Emily Ferguson: Willows Weep, a solo show comprising twenty-six paintings, is now on view at Prince & Wooster through June 25, 2023. This ambitious series projects Ferguson’s explorations of cinematic and editorial reference onto a wider angle—a simultaneously familiar and mysterious dreamscape of brushstrokes.
This body of work was born from Ferguson’s fixation with Ingmar Bergman’s 1966 film Persona, the story of an actress and a nurse who—during a retreat to a remote natural landscape—reflect and refract the haunting nuances that unite them. As she visited and revisited the film, Ferguson mirrored her own investigation into the feminine interior and exterior: learned, performed, experienced, and invented. The reference became her muse, a departure point that opened her imagination to the ways in which her practice flows between input, output, and projection. Willows Weep unfolds not unlike one of the final scenes in Persona: Bibi Andersson folds her profile into Liv Ullmann’s shadow—merging two sides of the same woman—as one says to the other: “I’ll never be like you. I change all the time.”

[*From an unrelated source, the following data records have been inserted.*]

Machine-learning estimates for materials that may not exist

ML-r2SCAN shifted to the HSE06 gap predicts that Rb$_2$P$_8$S$_{21}$ [C2/m] has an α$_{direct}$ at λ = 589 nm of 0.0 per μm.

ML-r2SCAN+rVV10 shifted to the HSE06 gap gives C$_{11}$H$_{16}$N$_2$O$_2$FeNb [P$\bar{1}$] an α$_{direct}$ at λ = 589 nm of 0.0 per μm.

ML-r2SCAN shifted to the HSE06 gap gives BaDy$_2$Ti$_3$O$_{10}$ [Cmcm] an α$_{direct}$ at λ = 589 nm of 0.0 per μm.

ML-r2SCAN+rVV10 shifted to the HSE06 gap predicts that Hg$_3$Se$_2$Br$_2$ [C2/m] has an α$_{direct}$ at λ = 589 nm of 0.0 per μm.

ML-r2SCAN+rVV10 shifted to the HSE06 gap gives Ba2YGdS6 [P21/c] an α$_{direct}$ at λ = 589 nm of 0.0 per μm.

ML-r2SCAN shifted to the HSE06 gap with spin–orbit coupling gives ZnGa$_2$Te$_4$ [I$\bar{4}$] an α$_{direct}$ at λ = 589 nm of 2.8 per μm.

ML-r2SCAN+rVV10 shifted to the HSE06 gap gives NaLiScCl$_6$ [C2] an α$_{direct}$ at λ = 589 nm of 0.1 per μm.

ML-r2SCAN shifted to the HSE06 gap gives Sn2SiSe4 [Pnma] an α$_{direct}$ at λ = 589 nm of 4.5 per μm.

ML-r2SCAN shifted to the HSE06 gap predicts that RbGe$_3$PaO$_9$ [P$\bar{6}$c2] has an α$_{direct}$ at λ = 589 nm of 0.0 per μm.

ML-r2SCAN+rVV10 shifted to the HSE06 gap predicts that RbLaSeS [R3m] has an α$_{direct}$ at λ = 589 nm of 0.0 per μm.

ML-r2SCAN+rVV10 shifted to the HSE06 gap gives C$_6$H$_7$WO$_2$S [Pc] an α$_{direct}$ at λ = 589 nm of 0.0 per μm.

ML-r2SCAN shifted to the HSE06 gap predicts that Yb(CO$_3$)F [C2] has an α$_{direct}$ at λ = 589 nm of 0.0 per μm.

ML-r2SCAN+rVV10 shifted to the HSE06 gap gives NaCa2ScSb2N6 [C2/m] an α$_{direct}$ at λ = 589 nm of 0.1 per μm.

ML-r2SCAN shifted to the HSE06 gap gives Ti$_3$Sn$_3$Ge$_2$O$_{16}$ [Cc] an α$_{direct}$ at λ = 589 nm of 0.0 per μm.

ML-r2SCAN+U shifted to the HSE06 gap gives LiMgTiO4 [Fdd2] an α$_{direct}$ at λ = 589 nm of 0.0 per μm.

ML-r2SCAN shifted to the HSE06 gap predicts that Rb$_3$Sr$_2$NpO$_6$ [C2/m] has an α$_{direct}$ at λ = 589 nm of 0.0 per μm.

ML-r2SCAN+rVV10 shifted to the HSE06 gap gives SrDy$_2$O$_4$ [I$\bar{4}$2m] an α$_{direct}$ at λ = 589 nm of 0.0 per μm.

ML-r2SCAN shifted to the HSE06 gap predicts that BiAgOSe [P2$_1$] has an α$_{direct}$ at λ = 589 nm of 2.4 per μm.

ML-r2SCAN shifted to the HSE06 gap gives K$_3$NbAgBiP$_2$O$_{12}$ [P$\bar{1}$] an α$_{direct}$ at λ = 589 nm of 0.0 per μm.

ML-r2SCAN shifted to the HSE06 gap gives Ba$_2$GeO$_4$ [R$\bar{3}$] an α$_{direct}$ at λ = 589 nm of 0.0 per μm.

ML-r2SCAN shifted to the HSE06 gap predicts that MgAl$_4$O$_9$ [P2/c] has an α$_{direct}$ at λ = 589 nm of 0.0 per μm.

ML-r2SCAN shifted to the HSE06 gap predicts that Sr$_3$Ca$_3$Cr$_2$N$_8$ [P2$_1$2$_1$2$_1$] has an α$_{direct}$ at λ = 589 nm of 0.0 per μm.

ML-r2SCAN+U shifted to the HSE06 gap gives Cr2SnWO8 [Cmmm] an α$_{direct}$ at λ = 589 nm of 0.0 per μm.

ML-r2SCAN+rVV10 shifted to the HSE06 gap predicts that PbZn(SO4)(OH)2 [P21/c] has an α$_{direct}$ at λ = 589 nm of 0.0 per μm.

ML-r2SCAN shifted to the HSE06 gap predicts that Ca2ZnV2O8 [R-3m] has an α$_{direct}$ at λ = 589 nm of 0.0 per μm.

ML-r2SCAN+U shifted to the HSE06 gap gives InMnO(PO$_4$) [P$\bar{1}$] an α$_{direct}$ at λ = 589 nm of 0.0 per μm.

ML-r2SCAN+rVV10 shifted to the HSE06 gap gives K$_4$TiSe$_4$ [P2$_1$/c] an α$_{direct}$ at λ = 589 nm of 0.0 per μm.

ML-r2SCAN+rVV10 shifted to the HSE06 gap predicts that Zn2SnSiAs4 [I-4] has an α$_{direct}$ at λ = 589 nm of 5.7 per μm.

ML-r2SCAN shifted to the HSE06 gap predicts that K$_9$GaGeTe$_3$Au$_4$ [F$\bar{4}$3m] has an α$_{direct}$ at λ = 589 nm of 6.1 per μm.

ML-r2SCAN shifted to the HSE06 gap predicts that CaSn2F10 [C2/c] has an α$_{direct}$ at λ = 589 nm of 0.0 per μm.

ML-r2SCAN+rVV10 shifted to the HSE06 gap predicts that C$_6$H$_5$ClN$_2$O$_2$ [P$\bar{1}$] has an α$_{direct}$ at λ = 589 nm of 0.0 per μm.

ML-r2SCAN+U shifted to the HSE06 gap gives BaCa2Cr3O6 [P1] an α$_{direct}$ at λ = 589 nm of 0.0 per μm.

When developing a canvas, Ferguson begins with ferociously compiling references, images of women who have imprinted on her memory through sartorial, cinematic, and social platforms. Drawn to faces that encapsulate complexity and emotion, she discovers a figure, removes it from a familiar context, distorts it through double exposure, and collages it into an existing archive of images until a composition emerges. While the artist has a preternatural ability for painting with precision, she invites materials that encourage a looseness in her hand. Like leaves that fall with the changing seasons—sifting and scattering across the canvas—her paintings develop an organic narrative through their gradual release of an aesthetic principle: sharp then blurred, saturated then muted, lucid then surreal.

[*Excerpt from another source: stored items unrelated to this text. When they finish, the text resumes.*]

Learned estimates of DFT results for real and hypothetical materials (not simulated directly):

Compound, Symmetry, System, Method, Surface energy [J m⁻²]
NiAg2Te2, Pnma, (111) surface, ML-r2SCAN, 0.35
GeSi3C4, Pmc21, (010) surface, ML-r2SCAN, 2.57
Al₂₆Zn₂Mo₄Pd, Cmmm, (010) surface plane, ML-r2SCAN, 1.34
Mg2Sn3Sb2O13, P-1, (001) surface, ML-r2SCAN, 1.32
Estimates, from a fitted model

Table. ML-estimated heat of formation [eV per atom].
LaCo3 intermetallic | -0.10
scandium oxide (ScO2) | -3.31
tungsten lead oxide (WPb3O6) | -1.62
Cu2Sn | -0.05
PTa9O25 | -3.01
rubidium iron bromide (RbFeBr4) | -1.17
NH4Co(SO4)2 (P321, trigonal) | -1.21
OsIn2 intermetallic | 0.01
zinc carbide (ZnC2) | 0.43
EuCu intermetallic | -0.17
calcium tantalum technetium oxide (Ca2Ta2Tc2O11) | -2.70
La2Pb | -0.64
KSb6Ru | -0.23
CaAlSi4ClO10 | -3.19
Mn2VIn intermetallic | -0.14
CoCu3 intermetallic | 0.07
HfGaCu2 intermetallic | -0.37
lithium cerium selenide (LiCeSe2) | -1.98
ordered LaSe1.75S0.25 | -1.95
Lu2Ti2Se7 | -1.54
Si4As15 | -0.07
Na3AlN2 | -0.61
V0.9Cr2.1Ga intermetallic | -0.17
Nd3Hf4Ni8 | -0.46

Willows Weep is a tribute to the 1932 song Willow Weep for Me composed by Ann Ronell—one of the few female composers of the Jazz Age. Ronell’s verses speak to a loss that is deeply felt but cannot be placed in one particular person or experience. Over the past century, this melody has been played in a variety of arrangements and performed by a litany of musical artists; though rooted in a well-known tune, no one version is exactly the same. Like jazz standards, Ferguson’s personas and scenes are mimetic, delivered through the metamorphic sieve of her fascinations and memories. In the company of her imagined cast of women, her canvases are portals into a cinematic universe all her own.